§ **SELECTED TEXT**

Source code for nwm_region_mgr.utils.hydrofabric_utils

"""Functions to handle hydrofabric data and operations."""

import logging
from pathlib import Path
from typing import Union

import geopandas as gpd
from shapely.geometry import GeometryCollection, MultiPolygon, Point, Polygon
from shapely.ops import unary_union
from shapely.validation import make_valid

from nwm_region_mgr.utils.io_utils import read_table
from nwm_region_mgr.utils.validation_utils import check_columns_dataframe

logger = logging.getLogger(__name__)



[docs]
def find_gages_within_buffer(
    gage_file: Path,
    gage_id_col: str,
    buffer: float,
    gdf: gpd.GeoDataFrame = None,
    hydrofabric_file: Path = None,
    id: str = None,
) -> tuple[list, list, gpd.GeoSeries]:
    """Find gages within a buffer zone around the hydrofabric.

    Args:
        gage_file: path to the donor gage file containing gage_id, longitude, and latitude
        gage_id_col: column name for gage ID in the gage file
        buffer: buffer distance in kilometers around the hydrofabric
        gdf: optional, a GeoDataFrame of hydrofabric polygons (if provided, hydrofabric_file is ignored)
        hydrofabric_file: optional, path to the hydrofabric file (.gpkg or .shp format)
        id: optional, identifier for the hydrofabric


    Returns:
        gages: list of gages within the buffered hydrofabric
        distances: list of distances from each gage to the hydrofabric centroid
        gdf_buffered: GeoDataFrame representing the buffered hydrofabric geometry

    """
    # check if required columns are present in gage file
    required_columns = {"longitude", "latitude", gage_id_col}
    check_columns_dataframe(gage_file, required_columns)

    # read in lat/lon of all gages
    gages = read_table(gage_file)
    if gages.empty:
        raise ValueError(f"No gages found in the gage file: {gage_file}")

    # create a GeoDataFrame of gages with geometry as points
    gage_gdf = gpd.GeoDataFrame(
        gages,
        geometry=[Point(xy) for xy in zip(gages["longitude"], gages["latitude"])],
        crs="EPSG:4326",
    )

    # read the hydrofabric file
    if gdf is None:
        if hydrofabric_file is None:
            raise ValueError("Either gdf or hydrofabric_file must be provided.")
        if not hydrofabric_file.exists():
            raise FileNotFoundError(f"Hydrofabric file not found: {hydrofabric_file}")

§ **WHAT IS BEING ASKED**
In the hydrofabric source code, in what unit is the buffer distance around the hydrofabric given?

§ **DATASET RECORDS**

Relaxed point defects in RuMg2Br6 (R-3)

Each is one defect in a periodic cell, named by the atoms that it adds and removes. Nearby atoms may have rearranged, and its site needn't be the most stable one. Unless it was free, the lattice is the bulk crystal's, which may come from another functional.

One Br vacancy (Br35Mg12Ru6, charge -1), loosely relaxed in r2SCAN+rVV10:
53
Lattice="3.2605 9.4123 -6.1731 9.7816 1.8825 6.1731 9.7816 -1.8825 -6.1731" pbc="T T T"
Br 12.231 5.778 -10.949
Br 10.955 3.831 -7.648
Br 7.544 5.58 -7.628
Br 14.116 5.59 -7.618
Br 10.805 7.625 -7.623
Br 17.367 7.586 -7.603
Mg 9.828 1.889 -6.265
Ru 6.537 3.764 -6.18
Ru 13.034 3.779 -6.171
Mg 9.677 5.707 -6.171
Mg 13.027 7.521 -6.161
Mg 19.678 7.573 -6.175
Ru 9.702 9.413 -6.154
Mg 16.334 5.639 -6.141
Ru 16.343 9.402 -6.141
Mg 6.101 7.894 -5.977
Br 8.991 -0.118 -4.774
Br 5.529 1.919 -4.707
Br 11.98 1.95 -4.741
Br 8.625 3.754 -4.724
Br 15.126 3.756 -4.695
Br 5.478 5.587 -4.744
Br 11.951 5.597 -4.705
Br 18.588 5.595 -4.704
Br 8.593 7.65 -4.693
Br 15.264 7.59 -4.697
Br 11.831 9.407 -4.714
Br 18.457 9.401 -4.681
Br 14.094 9.414 -1.655
Br 17.452 0.006 -1.484
Br 4.269 3.849 -1.451
Br 10.826 3.811 -1.458
Br 17.358 3.836 -1.469
Br 14.229 5.618 -1.484
Br 10.834 7.441 -1.465
Br 4.384 0.009 -1.433
Br 10.986 -0.009 -1.429
Br 7.548 1.786 -1.447
Br 14.121 1.793 -1.438
Br 7.674 5.631 -1.436
Mg 13.09 7.542 -0.073
Ru 0.463 0.002 -0.041
Mg 16.424 1.839 0.017
Mg 9.764 1.878 0.022
Mg 6.405 3.704 -0.008
Mg 13.082 3.745 0.002
Ru 9.785 5.637 -0.003
Mg 2.837 1.519 0.209
Br 8.684 3.835 1.444
Br 11.904 5.648 1.424
Br 5.331 1.768 1.474
Br 12.015 1.814 1.464
Br 10.849 3.763 4.516

One Mg vacancy (Br36Mg11Ru6, charge -2), loosely relaxed in r2SCAN+rVV10:
53
Lattice="3.2605 9.4123 -6.1731 9.7816 1.8825 6.1731 9.7816 -1.8825 -6.1731" pbc="T T T"
Br 10.956 3.745 -7.66
Br 14.092 5.486 -7.682
Br 10.757 7.641 -7.66
Br 17.365 7.616 -7.66
Br 7.603 5.562 -7.602
Mg 9.798 1.915 -6.167
Ru 13.043 3.737 -6.186
Mg 9.955 5.747 -6.168
Mg 16.13 5.745 -6.178
Mg 6.55 7.52 -6.186
Mg 19.532 7.517 -6.179
Br 8.751 -0.062 -4.713
Br 11.979 1.924 -4.707
Br 15.133 3.738 -4.716
Br 8.615 3.783 -4.731
Br 12.013 5.501 -4.699
Br 5.476 5.568 -4.718
Br 18.496 5.572 -4.736
Br 8.713 7.621 -4.695
Br 15.315 7.649 -4.698
Br 21.77 7.593 -4.718
Br 5.349 9.386 -4.712
Br 11.805 9.431 -4.696
Br 18.432 9.413 -4.707
Br 4.385 0.006 -1.471
Br 11.022 0.037 -1.493
Br 17.473 0.005 -1.456
Br 1.039 1.809 -1.459
Br 7.551 1.812 -1.48
Br 14.136 1.84 -1.478
Br 4.313 3.784 -1.478
Br 17.358 3.83 -1.464
Br 14.208 5.654 -1.467
Br 10.835 7.451 -1.468
Br 14.083 9.472 -1.465
Br 10.798 3.805 -1.436
Br 7.689 5.677 -1.438
Ru 6.499 0.013 -0.001
Ru 13.068 0.011 -0.011
Mg 9.781 1.681 -0.001
Mg 3.268 1.882 0.018
Mg 16.305 1.873 0.015
Mg 13.018 3.738 -0.032
Mg 6.533 3.766 -0.013
Ru 9.78 5.641 0
Ru 16.307 5.645 -0.004
Mg 13.038 7.525 -0.005
Ru 13.042 11.288 0
Br 8.749 3.819 1.439
Br 5.457 1.845 1.473
Br 12.028 1.818 1.47
Br 15.244 3.834 1.454
Br 11.882 5.639 1.459

One Mg vacancy (Br36Mg11Ru6, charge -1, atomic moments summing to 0.9 μB), loosely relaxed in r2SCAN+rVV10:
53
Lattice="3.2605 9.4123 -6.1731 9.7816 1.8825 6.1731 9.7816 -1.8825 -6.1731" pbc="T T T"
Br 10.963 3.757 -7.654
Br 10.762 7.649 -7.654
Br 17.353 7.615 -7.655
Br 14.078 5.494 -7.641
Br 7.6 5.56 -7.61
Mg 9.784 1.91 -6.173
Ru 13.042 3.761 -6.176
Mg 9.927 5.732 -6.165
Mg 16.173 5.715 -6.175
Mg 6.536 7.507 -6.184
Mg 19.553 7.506 -6.185
Ru 9.786 9.408 -6.181
Ru 16.292 9.406 -6.181
Br 8.757 -0.063 -4.706
Br 11.993 1.938 -4.712
Br 15.127 3.74 -4.705
Br 8.615 3.781 -4.731
Br 12.03 5.505 -4.71
Br 5.478 5.565 -4.71
Br 18.499 5.574 -4.733
Br 8.722 7.622 -4.698
Br 21.77 7.596 -4.712
Br 15.3 7.657 -4.726
Br 5.348 9.386 -4.71
Br 11.808 9.422 -4.724
Br 18.407 9.417 -4.729
Br 4.406 0.008 -1.461
Br 11.028 0.023 -1.474
Br 17.471 0.006 -1.457
Br 1.041 1.808 -1.459
Br 7.552 1.807 -1.484
Br 14.123 1.813 -1.46
Br 4.304 3.801 -1.46
Br 17.356 3.837 -1.474
Br 14.211 5.655 -1.473
Br 10.837 7.445 -1.476
Br 14.081 9.476 -1.467
Br 10.802 3.81 -1.442
Br 7.69 5.67 -1.449
Mg 9.778 1.729 -0.003
Mg 3.251 1.87 0.016
Mg 16.328 1.89 0.013
Mg 6.544 3.773 -0.014
Mg 13.021 3.76 -0.025
Ru 9.778 5.643 -0.002
Ru 16.302 5.645 -0.006
Mg 13.039 7.525 -0.002
Ru 13.041 11.287 0.002
Br 8.747 3.821 1.443
Br 5.465 1.824 1.455
Br 12.02 1.812 1.469
Br 15.246 3.833 1.456
Br 11.875 5.639 1.463

One Ru vacancy (Br36Mg12Ru5, charge -2), relaxed in r2SCAN+rVV10:
53
Lattice="3.2605 9.4123 -6.1731 9.7816 1.8825 6.1731 9.7816 -1.8825 -6.1731" pbc="T T T"
Br 10.949 3.768 -7.587
Br 7.58 5.576 -7.631
Br 14.096 5.575 -7.639
Br 10.834 7.593 -7.643
Br 17.353 7.597 -7.605
Mg 9.782 1.744 -6.174
Ru 6.522 3.767 -6.173
Ru 13.053 3.774 -6.153
Mg 9.764 5.634 -6.174
Mg 16.316 5.661 -6.178
Mg 13.042 7.53 -6.19
Mg 6.396 7.596 -6.191
Mg 19.684 7.607 -6.183
Ru 16.291 9.411 -6.161
Br 12.008 1.974 -4.688
Br 8.618 3.769 -4.717
Br 15.152 3.77 -4.698
Br 5.485 5.57 -4.701
Br 12.003 5.594 -4.699
Br 18.509 5.572 -4.737
Br 8.74 7.597 -4.749
Br 15.242 7.587 -4.713
Br 11.881 9.404 -4.706
Br 18.368 9.406 -4.693
Br 8.672 0.063 -4.605
Br 21.692 7.474 -4.617
Br 5.498 9.397 -4.619
Br 17.326 0.018 -1.554
Br 1.132 1.941 -1.556
Br 14.15 9.352 -1.568
Br 4.455 0.007 -1.478
Br 10.943 0.01 -1.466
Br 7.582 1.829 -1.462
Br 10.819 3.82 -1.474
Br 17.336 3.844 -1.471
Br 7.673 5.644 -1.474
Br 14.206 5.645 -1.454
Br 10.815 7.442 -1.486
Br 14.083 1.819 -1.425
Br 4.313 3.842 -1.437
Ru 6.534 0.006 -0.012
Mg 3.14 1.809 0.01
Mg 16.427 1.818 0.019
Mg 9.781 1.884 0.017
Mg 6.506 3.754 0.005
Mg 13.057 3.779 0.001
Ru 9.773 5.642 -0.019
Mg 13.041 7.67 0.001
Br 5.47 1.818 1.433
Br 11.875 5.646 1.415
Br 11.988 1.82 1.471
Br 8.727 3.841 1.465
Br 15.244 3.84 1.456

One interstitial Br atom (Br37Mg12Ru6, charge +1), loosely relaxed in r2SCAN+rVV10:
55
Lattice="3.2605 9.4123 -6.1731 9.7816 1.8825 6.1731 9.7816 -1.8825 -6.1731" pbc="T T T"
Br 11.97 5.788 -10.838
Br 11.005 3.732 -7.765
Br 10.9 7.634 -7.701
Br 14.125 5.596 -7.635
Br 17.345 7.705 -7.438
Mg 9.71 1.902 -6.293
Mg 9.894 5.549 -6.34
Mg 6.465 7.268 -6.343
Ru 13.047 3.762 -6.235
Mg 13.084 7.558 -6.172
Mg 16.285 5.67 -6.092
Mg 19.534 7.581 -6.054
Ru 9.854 9.354 -6.135
Br 8.5 0.039 -4.794
Br 11.932 2.032 -4.774
Br 8.578 3.766 -4.837
Br 5.376 5.377 -4.803
Br 12.058 5.542 -4.767
Br 15.093 3.742 -4.715
Br 18.502 5.585 -4.658
Br 9.303 7.464 -4.682
Br 11.952 9.483 -4.717
Br 18.357 9.503 -4.654
Br 11.337 -1.304 -4.563
Br 15.231 7.658 -4.639
Br 6.753 8.285 -4.084
Br 17.301 3.799 -1.614
Br 14.138 5.663 -1.552
Br 17.396 7.384 -1.56
Br 17.403 -0.005 -1.493
Br 7.525 1.794 -1.462
Br 13.98 1.825 -1.515
Br 4.311 3.797 -1.494
Br 10.748 3.895 -1.512
Br 7.648 5.696 -1.451
Br 10.936 0.072 -1.41
Br 10.777 7.521 -1.419
Br 14.008 9.571 -1.394
Br 4.412 -0.085 -1.313
Mg 16.158 1.917 -0.123
Mg 12.966 3.805 -0.061
Ru 16.254 5.576 -0.124
Ru 19.434 0.097 0.016
Mg 3.249 1.928 0.005
Mg 9.773 1.969 -0.01
Mg 6.503 3.774 -0.005
Ru 9.734 5.682 0.005
Mg 12.959 7.506 -0.002
Ru 12.995 0.086 0.088
Br 15.175 3.836 1.379
Br 5.495 1.766 1.471
Br 11.95 1.924 1.5
Br 8.686 3.868 1.456
Br 11.818 5.649 1.457
Br 10.774 3.696 4.67

One interstitial Br atom (Br37Mg12Ru6, charge -1), loosely relaxed in r2SCAN+rVV10:
55
Lattice="3.2605 9.4123 -6.1731 9.7816 1.8825 6.1731 9.7816 -1.8825 -6.1731" pbc="T T T"
Br 12.058 5.755 -10.921
Br 10.908 3.723 -7.685
Br 10.911 7.651 -7.708
Br 13.779 5.593 -7.477
Br 17.471 7.875 -7.456
Mg 16.293 5.649 -6.548
Mg 9.806 5.614 -6.31
Mg 9.752 1.862 -6.228
Ru 12.94 3.733 -6.117
Mg 19.596 7.546 -6.053
Mg 13.014 7.563 -6.044
Mg 6.527 7.527 -5.814
Br 5.354 5.304 -4.898
Br 9.034 7.582 -4.877
Br 5.204 9.671 -4.89
Br 8.683 -0.04 -4.78
Br 8.571 3.748 -4.809
Br 15.1 3.801 -4.765
Br 11.933 1.892 -4.699
Br 18.473 5.551 -4.741
Br 15.303 7.584 -4.725
Br 11.909 9.452 -4.665
Br 11.91 5.522 -4.649
Br 18.441 9.48 -4.607
Br 6.519 7.529 -3.086
Br 17.366 3.747 -1.587
Br 14.163 5.578 -1.572
Br 17.397 -0.041 -1.524
Br 7.625 1.87 -1.479
Br 4.323 3.884 -1.465
Br 17.298 7.47 -1.456
Br 4.461 -0.034 -1.416
Br 10.991 0.015 -1.373
Br 14.062 1.868 -1.437
Br 10.88 3.798 -1.399
Br 10.764 7.419 -1.43
Br 14.129 9.503 -1.442
Br 7.84 5.384 -1.29
Ru 6.622 0.023 -0.066
Mg 3.266 1.938 -0.123
Mg 16.29 1.858 -0.071
Ru 16.271 5.535 -0.136
Mg 13.007 7.51 -0.125
Mg 9.808 1.898 0.049
Ru 13.071 0.107 0.132
Mg 6.512 3.709 0.116
Mg 13.053 3.787 0.067
Ru 9.839 5.574 0.114
Br 15.28 3.776 1.434
Br 5.458 1.758 1.452
Br 11.946 5.686 1.521
Br 11.975 1.896 1.581
Br 8.758 3.785 1.574
Br 10.802 3.74 4.593
Ru 9.724 1.95 6.053

One interstitial Mg atom (Br36Mg13Ru6, charge +2), relaxed in r2SCAN+rVV10:
55
Lattice="3.2605 9.4123 -6.1731 9.7816 1.8825 6.1731 9.7816 -1.8825 -6.1731" pbc="T T T"
Br 10.903 3.759 -7.676
Br 14.099 5.599 -7.698
Br 17.294 7.576 -7.672
Br 7.542 5.57 -7.6
Br 10.793 7.61 -7.626
Ru 13.032 3.774 -6.226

§ **RESPONSE BELOW**
Kilometers.